El Paso reports record earnings before charges for Coastal merger

HOUSTON, Apr. 25, 2001—With Coastal Corp. incorporated into operations, El Paso Corp. reported first quarter income before interest and taxes and adjusted for nonrecurring items of $1.09 billion, up 42% from $769 million in last year’s comparable quarter.

Charges for the merger completed in the 2001 quarter, took $890 million after tax from earnings this quarter and are expected to lop off another $400 million from income after tax in the second or third quarter.

Including other charges for losses on the disposition of assets, the company reported a first quarter loss of $400 million on revenue of $17.8 billion, compared with income of $428 million on revenue of $9 billion for the comparable 2000 period.

But the company reported cost savings from the merger were coming in better than expected. CEO Bill Wise said the company raised its 2001 earnings projections by 5&cent to $3.30/share.

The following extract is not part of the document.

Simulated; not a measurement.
{"material": "amorphous SiO₂/largely crystalline HfO₂ with an oxide layer of 75% U and 25% Yb", "family": "dipole layers between amorphous silica and largely crystalline hafnia", "design": {"dopant": "U", "codopant": "Yb", "share": 25}, "added_cations_1e14_per_cm2": {"U": 5.44, "Yb": 1.81}, "method": "Learned potentials made this structure. NEP89 quenched the two films, and PET-MAD relaxed them, and then, with every mass set to 25 u, melted the middle of the stack at 5000 K, held it at 3200 K for 4.5 ps, cooled it to 1400 K in 9 ps and then to 100 K, and relaxed it. r²SCAN in VASP at 420 eV (PAW, Γ point, dipole correction) then relaxed it for up to 12 steps, towards 0.12 eV/Å. Atoms tagged 0 stayed where the potentials put them, and those tagged 2 moved as one body. A threshold shift is the vacuum step of a blank, which is the same stack with a layer of HfO₂, less this stack's. The learned potential is poor for open 4f shells, so it melted Lu in place of Yb, and only the DFT relaxation tells the two apart. There Yb is trivalent, with its 4f electrons held in the core, so their levels are left out of the gap. Our DFT code has no PAW file of Eu, Gd or Yb with 4f in the core, so VASP calculated these cells. The undoped ones are our DFT code's.", "check_against_measurements": "This method missed its check: for six elements, differences between mean shifts were 0.32 V off, where 0.25 was allowed and predicting no change gives 0.44. That supports a large change's direction, and not its size. The other quantities are unchecked. No measured shift was compared for U. No measured shift was compared for Yb.", "limits": "There is no silicon channel, gate metal or fixed charge, and the layer was put at the interface by hand. The potentials have no explicit long-range electrostatics. PET-MAD's energies favour large dipoles more than r²SCAN's do, so it probably exaggerates differences between layers. The slab's free faces can set its gap. The melt's height is fixed by an assumed volume for each oxide, which the added thickness mostly repeats.", "note": "This is one small glass. Its step scatters from glass to glass by 0.6 to 1.2 V, depending on the layer, so only the mean of many is a prediction. A state's shares are of its weight inside VASP's PAW spheres, and another division would give other shares.", "zero_of_the_shifts": "The blank only adds HfO₂ to HfO₂, which should shift nothing, yet its vacuum step lies 0.26 ± 0.05 V from that of the stack with no layer, for an unknown cause. So the zero of these shifts is unsure by about that much, and those from the blank were mostly more negative than the measured ones. This layer's mean shift is negative from the blank and positive from the stack with no layer, so the calculation doesn't show which way it moves a threshold.", "threshold_shift_of_all_cells_V": {"mean": -0.079, "standard_error": 0.065, "cells": 127, "mean_from_the_stack_with_no_layer": 0.186}, "r2SCAN": {"vacuum_step_hafnia_less_silica_eV": -1.617, "slab_gap_eV": 1.532, "highest_filled_state_shares": {"Si": 0.0, "O": 0.92, "Hf": 0.06, "U": 0.02, "Yb": 0.0}, "lowest_empty_state_shares": {"Si": 0.0, "O": 0.06, "Hf": 0.01, "U": 0.92, "Yb": 0.0}, "threshold_shift_V": -0.785, "largest_force_left_eV_per_angstrom": 0.233, "dopants": {"U": {"effective_coordination_number": 4.12, "oxygen_bond_angstrom": 2.002, "share_of_its_oxygens_on_Si": 0.12, "share_of_its_oxygens_on_Hf": 0.65}, "Yb": {"effective_coordination_number": 5.92, "oxygen_bond_angstrom": 2.242, "share_of_its_oxygens_on_Si": 0.31, "share_of_its_oxygens_on_Hf": 0.62}}, "Si_O_Si_bridges": 42, "oxygens_on_one_Si": 12, "O_O_bonds": 0}, "structure_from_the_learned_potentials": {"cell_angstrom": [10.5, 10.5, 30.0], "elements": "Si O O O O O Si Si Si O O Si O O O O Si O Si O O Si Si O O O Si O O Si O O Si Si O Si O Si O O Si Si Si O O O O O Si O O O O O O O O O Si O O O Si O Si O Si O O O Si O Hf Hf Hf O O O O O O O O O O O O Hf Hf Hf O O Hf Hf Hf O Hf Hf O Hf Hf O O O O O Hf O O O Hf Hf O Hf O O O Hf O Hf O O O O O O O O Hf O O O O O O Hf Hf Hf O Hf O O O O O U O O O O O U O O U Yb O U O O O O O O O O O U O Yb O U O", "tags": "11100010111010010101100000010100011110001100100101010010101101101001010122221122211221111112112221212121112211112111221221111222221221212221112211111111111111111111111111111", "positions_angstrom": [[9.02, 5.618, 11.498], [8.783, 5.153, 9.928], [4.729, 0.294, 9.976], [1.648, 9.165, 5.631], [3.771, 7.743, 5.253], [7.476, 1.032, 5.894], [8.822, 4.406, 14.489], [8.667, 5.42, 8.307], [4.838, 8.598, 13.405], [2.374, 1.172, 11.238], [7.251, 0.291, 15.004], [5.131, 8.196, 6.04], [0.737, 10.492, 12.879], [7.151, 5.95, 8.187], [3.136, 3.356, 7.196], [6.203, 8.543, 12.526], [9.757, 3.975, 6.284], [4.455, 9.968, 14.199], [4.71, 3.02, 7.168], [4.576, 2.63, 11.284], [1.712, 4.367, 9.386], [0.182, 9.459, 6.247], [2.316, 7.725, 5.949], [6.136, 0.165, 7.916], [9.752, 8.157, 5.909], [8.655, 4.036, 7.473], [6.038, 0.501, 6.356], [1.686, 9.03, 10.865], [9.465, 2.635, 5.479], [1.572, 4.956, 10.911], [4.958, 1.707, 6.23], [1.26, 6.576, 5.53], [10.224, 6.617, 6.094], [2.815, 7.897, 11.094], [1.152, 1.25, 15.364], [5.27, 1.873, 10.051], [1.974, 6.542, 16.951], [5.891, 5.716, 7.198], [1.317, 1.88, 8.498], [0.708, 3.971, 7.002], [6.28, 10.391, 9.508], [3.138, 2.38, 11.989], [0.189, 0.71, 8.656], [9.818, 6.382, 7.666], [8.546, 9.622, 12.299], [0.458, 9.828, 7.823], [9.933, 0.17, 5.531], [6.832, 1.351, 10.115], [9.016, 1.282, 6.247], [0.122, 5.282, 11.56], [6.062, 6.858, 6.024], [0.072, 0.418, 10.237], [9.345, 1.273, 7.868], [4.539, 5.926, 8.09], [3.834, 7.858, 9.853], [2.402, 7.455, 7.559], [8.336, 7.116, 11.532], [9.585, 5.311, 5.356], [1.225, 0.014, 11.342], [2.323, 3.828, 11.837], [4.741, 8.423, 7.611], [3.594, 8.3, 12.408], [0.741, 7.581, 17.415], [5.104, 2.772, 8.712], [7.547, 8.566, 11.626], [5.697, 9.625, 5.533], [1.774, 3.389, 8.067], [5.864, 2.578, 16.334], [5.662, 4.224, 6.598], [2.286, 6.377, 11.069], [3.788, 7.325, 8.366], [7.049, 9.103, 10.115], [4.351, 4.593, 24.307], [7.851, 9.846, 24.325], [6.101, 1.929, 23.211], [7.851, 0.814, 22.933], [2.522, 7.406, 21.131], [8.41, 1.88, 12.3], [6.103, 8.551, 24.695], [4.352, 3.34, 22.722], [7.855, 8.595, 22.74], [1.627, 3.573, 16.413], [4.419, 2.119, 18.885], [6.099, 5.74, 24.74], [6.098, 0.495, 24.747], [0.427, 2.77, 13.466], [6.07, 7.377, 21.161], [4.896, 4.166, 17.22], [2.686, 6.139, 19.485], [3.56, 6.408, 15.481], [2.654, 4.706, 21.018], [4.351, 0.813, 22.925], [7.724, 8.346, 20.406], [1.004, 3.533, 20.588], [4.351, 9.847, 24.322], [0.851, 0.814, 22.926], [0.851, 4.595, 24.313], [4.407, 8.636, 20.602], [4.353, 8.593, 22.739], [9.557, 1.286, 19.201], [7.85, 4.593, 24.311], [0.506, 10.288, 19.38], [2.601, 0.497, 24.743], [2.634, 9.927, 20.728], [9.862, 2.142, 20.976], [1.066, 4.892, 19.03], [2.603, 7.183, 23.22], [9.598, 3.301, 24.686], [9.652, 4.676, 20.816], [7.638, 2.258, 19.008], [4.282, 3.397, 20.584], [0.899, 8.772, 20.656], [9.604, 8.554, 24.696], [6.257, 0.789, 19.476], [6.364, 0.04, 17.47], [6.797, 4.398, 18.003], [7.852, 6.069, 22.927], [9.6, 1.932, 23.215], [4.177, 7.386, 19.121], [9.603, 7.184, 23.221], [2.603, 5.742, 24.74], [9.907, 6.658, 17.26], [5.868, 2.035, 21.07], [9.61, 7.856, 21.057], [2.639, 2.134, 20.994], [2.602, 3.302, 24.678], [0.846, 3.341, 22.729], [9.602, 0.496, 24.747], [2.601, 1.93, 23.209], [7.851, 3.341, 22.726], [9.681, 10.059, 14.843], [9.601, 5.742, 24.741], [0.853, 6.066, 22.926], [8.283, 10.394, 19.804], [0.852, 8.592, 22.739], [0.268, 4.762, 17.178], [0.851, 9.848, 24.322], [6.102, 7.184, 23.219], [6.1, 3.299, 24.68], [7.804, 2.962, 16.867], [3.812, 4.397, 15.525], [8.931, 0.955, 17.153], [4.352, 6.066, 22.922], [2.601, 8.554, 24.693], [7.772, 8.373, 18.315], [7.815, 4.43, 20.447], [7.867, 4.912, 15.744], [4.885, 7.361, 14.43], [8.617, 2.791, 14.868], [3.231, 2.212, 13.583], [4.331, 10.145, 19.066], [8.152, 9.671, 16.609], [2.253, 5.643, 14.071], [2.321, 8.362, 14.93], [9.019, 0.788, 13.543], [5.167, 0.636, 15.817], [5.159, 6.117, 16.812], [2.684, 0.741, 18.992], [1.195, 2.149, 18.917], [3.112, 0.296, 16.816], [1.193, 7.668, 18.99], [8.526, 4.898, 12.933], [3.899, 4.587, 18.877], [0.558, 9.035, 16.773], [7.545, 8.097, 15.797], [7.857, 6.24, 19.585], [9.481, 3.506, 17.931], [1.744, 10.088, 15.107], [10.304, 4.844, 15.041], [7.296, 6.446, 17.327], [5.966, 4.648, 20.744], [1.763, 3.737, 14.37], [6.134, 9.734, 20.703]]}, "structure_after_r2SCAN": {"cell_angstrom": [10.5, 10.5, 30.0], "elements": "Si O O O O O Si Si Si O O Si O O O O Si O Si O O Si Si O O O Si O O Si O O Si Si O Si O Si O O Si Si Si O O O O O Si O O O O O O O O O Si O O O Si O Si O Si O O O Si O Hf Hf Hf O O O O O O O O O O O O Hf Hf Hf O O Hf Hf Hf O Hf Hf O Hf Hf O O O O O Hf O O O Hf Hf O Hf O O O Hf O Hf O O O O O O O O Hf O O O O O O Hf Hf Hf O Hf O O O O O U O O O O O U O O U Yb O U O O O O O O O O O U O Yb O U O", "tags": "11100010111010010101100000010100011110001100100101010010101101101001010122221122211221111112112221212121112211112111221221111222221221212221112211111111111111111111111111111", "positions_angstrom": [[9.06, 5.699, 11.403], [8.786, 5.149, 9.903], [4.688, 0.279, 9.945], [1.648, 9.165, 5.631], [3.771, 7.743, 5.253], [7.476, 1.032, 5.894], [8.648, 4.538, 14.288], [8.667, 5.42, 8.307], [4.853, 8.503, 13.257], [2.351, 1.087, 11.283], [7.01, 0.598, 14.691], [5.131, 8.196, 6.04], [0.609, 10.458, 12.824], [7.151, 5.95, 8.187], [3.136, 3.356, 7.196], [6.214, 8.328, 12.392], [9.757, 3.975, 6.284], [4.668, 9.838, 14.134], [4.71, 3.02, 7.168], [4.553, 2.554, 11.323], [1.758, 4.343, 9.411], [0.182, 9.459, 6.247], [2.316, 7.725, 5.949], [6.136, 0.165, 7.916], [9.752, 8.157, 5.909], [8.655, 4.036, 7.473], [6.038, 0.501, 6.356], [1.564, 8.953, 10.819], [9.465, 2.635, 5.479], [1.615, 4.934, 10.93], [4.958, 1.707, 6.23], [1.26, 6.576, 5.53], [10.224, 6.617, 6.094], [2.775, 7.9, 11.06], [0.657, 1.326, 15.18], [5.245, 1.854, 10.044], [1.575, 6.641, 16.722], [5.891, 5.716, 7.198], [1.317, 1.88, 8.498], [0.708, 3.971, 7.002], [6.243, 10.376, 9.487], [3.121, 2.291, 12.034], [0.189, 0.71, 8.656], [9.818, 6.382, 7.666], [8.351, 9.802, 12.172], [0.458, 9.828, 7.823], [9.933, 0.17, 5.531], [6.797, 1.317, 10.136], [9.016, 1.282, 6.247], [0.144, 5.296, 11.513], [6.062, 6.858, 6.024], [0.033, 0.421, 10.231], [9.345, 1.273, 7.868], [4.539, 5.926, 8.09], [3.808, 7.865, 9.842], [2.402, 7.455, 7.559], [8.511, 7.248, 11.411], [9.585, 5.311, 5.356], [1.171, -0.046, 11.304], [2.315, 3.758, 11.884], [4.741, 8.423, 7.611], [3.547, 8.527, 12.287], [0.366, 7.708, 17.156], [5.104, 2.772, 8.712], [7.54, 8.575, 11.511], [5.697, 9.625, 5.533], [1.774, 3.389, 8.067], [5.606, 2.884, 16.028], [5.662, 4.224, 6.598], [2.37, 6.335, 11.117], [3.788, 7.325, 8.366], [7.008, 9.06, 10.015], [3.927, 4.886, 23.965], [7.427, 10.138, 23.983], [5.676, 2.221, 22.868], [7.427, 1.106, 22.591], [2.116, 7.691, 20.812], [8.439, 2.065, 12.092], [5.678, 8.844, 24.352], [3.928, 3.633, 22.38], [7.43, 8.888, 22.398], [1.22, 3.634, 16.289], [4.018, 2.485, 18.531], [5.674, 6.033, 24.398], [5.673, 0.787, 24.404], [0.278, 2.863, 13.271], [5.627, 7.659, 20.801], [4.599, 4.341, 17.064], [2.284, 6.4, 19.2], [3.251, 6.544, 15.259], [2.229, 4.962, 20.733], [3.927, 1.105, 22.583], [7.299, 8.617, 20.082], [0.562, 3.822, 20.296], [3.926, 10.14, 23.98], [0.426, 1.107, 22.584], [0.426, 4.887, 23.97], [3.997, 8.911, 20.268], [3.929, 8.885, 22.397], [9.161, 1.521, 18.884], [7.425, 4.886, 23.969], [0.124, 10.54, 19.066], [2.176, 0.79, 24.401], [2.212, 10.204, 20.394], [9.419, 2.434, 20.648], [0.703, 5.121, 18.748], [2.178, 7.476, 22.877], [9.173, 3.594, 24.344], [9.272, 4.971, 20.548], [7.244, 2.496, 18.736], [3.897, 3.719, 20.296], [0.473, 9.006, 20.331], [9.18, 8.846, 24.354], [5.846, 1.068, 19.14], [5.923, 0.4, 17.108], [6.506, 4.617, 17.774], [7.427, 6.361, 22.585], [9.176, 2.224, 22.872], [3.656, 7.754, 18.754], [9.178, 7.477, 22.878], [2.178, 6.034, 24.398], [9.506, 6.837, 16.965], [5.433, 2.302, 20.726], [9.185, 8.152, 20.716], [2.247, 2.397, 20.648], [2.178, 3.594, 24.336], [0.422, 3.634, 22.386], [9.178, 0.789, 24.405], [2.177, 2.223, 22.867], [7.426, 3.634, 22.383], [9.324, 10.095, 14.717], [9.176, 6.034, 24.398], [0.428, 6.359, 22.584], [7.875, 10.635, 19.46], [0.427, 8.884, 22.396], [-0.111, 4.928, 16.933], [0.426, 10.141, 23.979], [5.677, 7.476, 22.877], [5.675, 3.592, 24.337], [7.501, 3.137, 16.596], [3.398, 4.482, 15.445], [8.544, 1.22, 16.887], [3.928, 6.359, 22.58], [2.177, 8.846, 24.35], [7.299, 8.595, 17.986], [7.452, 4.6, 20.088], [7.725, 5.086, 15.549], [4.66, 7.147, 14.099], [8.406, 2.948, 14.662], [3.215, 2.071, 13.65], [3.909, 10.5, 18.77], [7.624, 9.925, 16.3], [2.004, 5.705, 13.874], [2.237, 8.492, 14.845], [8.901, 0.931, 13.383], [4.747, 1.039, 15.277], [4.848, 6.258, 16.569], [2.269, 1.049, 18.765], [0.784, 2.394, 18.642], [2.81, 0.562, 16.411], [0.73, 7.833, 18.739], [8.396, 5.015, 12.753], [3.608, 4.954, 18.673], [0.337, 9.189, 16.564], [7.1, 8.298, 15.482], [7.484, 6.449, 19.324], [9.13, 3.699, 17.778], [1.45, 10.192, 14.992], [10.145, 4.965, 14.8], [6.996, 6.644, 17.016], [5.619, 4.897, 20.488], [1.558, 3.793, 14.289], [5.718, 10.002, 20.329]]}, "run_times": ["melt and quench of 2 cells with the learned potential PET-MAD, 64 runs (173 atoms): 2,969 to 5,810 s each on 4 vCPUs (AMD EPYC, Intel Xeon).", "r²SCAN relaxation in VASP, 127 runs (173 atoms): 1,730 to 6,597 s each on 16 vCPUs (AMD EPYC, Intel Xeon).", "HSE06 single point in VASP, 4 runs (173 atoms): 1,782 to 3,195 s each on 16 vCPUs (AMD EPYC, Intel Xeon).", "r²SCAN relaxation in VASP, with no result as it passed its time limit: 24,004 s on 16 vCPUs (Intel Xeon)."]}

Coastal Corp. became El Paso Production Co. and reported increased production helped boost income before interest and taxes to $248 million from $154 million in the 2000 first quarter. But El Paso conceded expenses are increasing for the production company because of industry conditions.

“We have delays in completing wells because some of the rigs in service now were stacked and less efficient,” said Rodney Erskine, president of El Paso Production Co. in a conference call. Erskine explained it takes about 60 days to “spud and complete” a development well or about 25% longer usual.

“The service industry is simply overloaded causing the rig delays,” he said.

Costs are also rising because the company has to drill more just to maintain flat production year over year in some areas, Erskine said. In the San Juan Basin, the company put twice as many rigs to work but gas production has remained flat, he said.

Merchant energy is a bright spot. Income before interest and taxes for the quarter was $394 million, up from $152 million in the comparable 2000 quarter. Ralph Eads, president of the merchant energy group, attributed the improvement to higher transaction volumes, risk management and customer solutions, higher margins, and increasing fee-based income from power assets and financial services.

“With all the volatility in the market, the company is dedicated to strong discipline around value risk limits and credit standards,” Eads said. “The outlook is excellent.”

Regarding the company’s California exposure at the end of the quarter, Wise said El Paso’s total exposure amounted to about $50 million. Other market risks include the outcome of a Federal Energy Regulatory Commission hearing on a California Public Utilities Commission complaint about market manipulation by El Paso of pipeline capacity.

The PUC claims the huge gas price differential between California and the rest of the country was caused by El Paso’s market power since it owned most of the capacity. “We expect them to find no improper conduct,” said Wise.

Thirty new players will be taking over capacity on the El Paso Natural Gas Interstate Pipeline capacity starting June 1. Wise said the basis differential has expanded since an open season for the capacity was completed. Owning a block of capacity does not alter the cost of gas, he said.

The pipeline segment of El Paso reported an 8% increase in income before interest and taxes to $422 million in the 2001 first quarter, compared with $390 million in the comparable period last year. But the growth rate was “unique” to the quarter, said John Somerhalder president of the pipeline group.

Looking forward he projected income from pipelines will increase 2-5%.